As batch normalization grew in popularity, the internal covariate shift explanation repeatedly appeared in debates within the technical literature, particularly in broader discussions about "how to present machine learning research." In a memorable speech while accepting the Test of Time Award at NeurIPS 2017, Ali Rahimi used internal covariate shift as a focal point and compared modern deep learning practices to alchemy. This example was reviewed in detail (Lipton and Steinhardt, 2018), outlining disturbing trends in machine learning. Furthermore, some authors have proposed alternative explanations for the success of batch normalization: in some respects the behavior of batch normalization contradicts the claims made in the original paper (Santurkar et al., 2018).

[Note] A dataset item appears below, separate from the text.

Calculated properties

When SiC (F-43m) is measured, the band gap is 2.2 eV (3C, bulk). Calculations on 3C-carborundum with HSE06 yield a calculated band gap of 2.23 eV. As measured, unstrained Sb2Se1.5Te1.5 (alloy) has an optical gap of 0.09 eV (optical properties). With HSEsol, we obtain for Sb4Se3Te3 (P-1) (+1% (001) biaxial strain) a calculated band gap of 0.00 eV. With r2SCAN+D3(BJ), we obtain for Na6PBi (P-6m2) a calculated band gap of 0.36 eV. Calculations on Ta3O7F (Cmmm) with PW91 yield a calculated band gap of 2.12 eV. In the lab, BaTiO3 (P4mm) shows a band gap of 3.3 eV (n-type). Calculations on orthorhombic perovskite barium metatitanate ((100) plane strained biaxially by +2.4%, remaining dimensions unchanged) with HSE06 yield a calculated band gap of 4.10 eV. In experiments on BP (F-43m), the band gap is 2.0 eV (zinc blende). With PBE, we obtain for zinc-blende boron monophosphide (F-43m) a calculated band gap of 1.26 eV. Calculations on TiSi3O8 (Immm) (on the lattice of SnSi3O8) with r2SCAN yield a calculated band gap of 2.05 eV. Calculations on Ta3NbCo8 (R3m) (spin-restricted) with LAK yield a calculated band gap of 0.00 eV. With vdW-DF-cx, we obtain for Li2PbSn (P4/mmm) a calculated band gap of 0.00 eV. With AM05, we obtain for Sc2InN3 (Immm) (-3.6% strain along [100], no Poisson relaxation) a calculated band gap of 0.89 eV. In the lab, Al7As4Sb3 (alloy, F-43m) shows a band gap of 1.64 eV (film, photocurrent spectrum). Calculations on Al7As4Sb3 (R3m) (+1% biaxial strain in the (0001) plane) with HSE06 yield a calculated band gap of 1.20 eV. In experiments on unstrained FeSi (cubic, P213), the band gap is 0.06 eV (single crystal, electrical resistivity). Calculations on B20 iron monosilicide (-4.5% strain along [111], no Poisson relaxation) with GW (G₀W₀@PBE) (remark: doubtful: the gap is so narrow that the bands may be crossed or inverted) yield a calculated band gap of 0.07 eV. Experimentally, Ba2ScTaO6 (Fm-3m) has a band gap of 4.66 eV (powder, diffuse reflectance). Calculations on Ba2ScTaO6 (P4/mmm) with HSE03 yield a calculated band gap of 2.11 eV. Calculations on ScGa3N4 (P-6m2) (under an applied pressure of 3 GPa) with LDA yield a calculated band gap of 1.34 eV. When unstrained SrTiO3 (perovskite) is measured, the band gap is 3.2 eV (indirect, approximate). With GW (G₀W₀@LDA), we obtain for SrTiO3 (strontium titanium trioxide) (Amm2) (-3% uniaxial deformation along [001]) a calculated band gap of 3.27 eV. With PBEsol, we obtain for LiPtF6 (R-3) (+1.5% biaxial strain in the (0001) plane) a calculated band gap of 0.00 eV. With PBEsol, we obtain for Mn6GaSn (P-6m2) (+1.6% uniaxial deformation along [0001]) a calculated band gap of 0.00 eV. When C (diamond) at ambient pressure is measured, the band gap is 5.47 eV (near room temperature). Calculations on lonsdaleite (C) (P63/mmc) (at 8 GPa) with GFN1-xTB (tight binding) yield a calculated band gap of 5.77 eV. With PBE0@PBE, we obtain for InGa2AlO6 (Cm) (+2.25% shear, axes [001] and [010]) a calculated band gap of 4.52 eV. Calculations on LaTaP2Cl2 (R-3m) (at 6 GPa) with optB88-vdW yield a calculated band gap of 0.00 eV. With GW (G₀W₀@PBE), we obtain for Li2HfMoO6 (R3) a calculated band gap of 4.91 eV. Calculations on KBiO2 (R-3m) (under an applied pressure of 2.5 GPa) with PBE+D3 yield a calculated band gap of 0.99 eV. In the lab, HfSiO4 (amorphous) shows a band gap of 6.0 eV. With HSE06, we obtain for HfSiO4 (hafnium(IV) silicate) (P2) a calculated band gap of 6.44 eV. Calculations on Ga5BN4Sb2 (P3m1) with PBEsol yield a calculated band gap of 0.00 eV. As measured, Ba2BiTaO6 (R-3) has a band gap of 3.2 eV (film, 40 nm, optical absorption). Calculations on cubic double perovskite Ba2BiTaO6 (-1.5% uniaxial deformation along [001]) with LDA yield a calculated band gap of 2.50 eV. With optB88-vdW, we obtain for In2GaAsSb2 (P3m1) a calculated band gap of 0.00 eV. Calculations on Li2SbPO6 (R-3) with LDA yield a calculated band gap of 2.71 eV. Calculations on Zn2SSe (P3m1) with PBEsol+D3(BJ) yield a calculated band gap of 1.85 eV. When unstrained NiAl (CsCl structure, Pm-3m) is measured, the band gap is 0 eV (metallic, no gap). With r2SCAN+rVV10, we obtain for NiAl (nickel monoaluminide) (P-3m1) (lattice fixed to that of TiAl) a calculated band gap of 0.00 eV. In the lab, WMoS4 (alloy, P63/mmc) shows a band gap of 1.4 eV (photoluminescence at ambient conditions). With PBE0@PBE, we obtain for WMoS4 (P-3m1) a calculated band gap of 1.93 eV. As measured, WO3 (phase not stated) has a band gap of 2.6 eV (direct). Calculations on tetragonal tungstia (P4/nmm) with GW (G₀W₀@PBEsol) yield a calculated band gap of 1.21 eV. With rSCAN, we obtain for CdZnF4 (Cmmm) (-2% uniaxial deformation along [100]) a calculated band gap of 3.76 eV.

Nevertheless, internal covariate shift is no more deserving of criticism than thousands of similarly vague claims in the machine learning literature. It most likely resonated as a focus of those debates thanks to its widespread recognition by the target audience. Batch normalization has proven to be an indispensable method. It is used in nearly every image classifier and has garnered tens of thousands of citations in academia.
Summary
- During model training, batch normalization continuously adjusts the intermediate outputs of the neural network using the mean and standard deviation of minibatches, making the output values of every layer more stable.
- Batch normalization is applied slightly differently in fully connected layers and convolutional layers.
- Like dropout, batch normalization layers compute differently in training mode and prediction mode.
- Batch normalization has many beneficial side effects, primarily regularization. On the other hand, the original motivation of "reducing internal covariate shift" does not appear to be a valid explanation.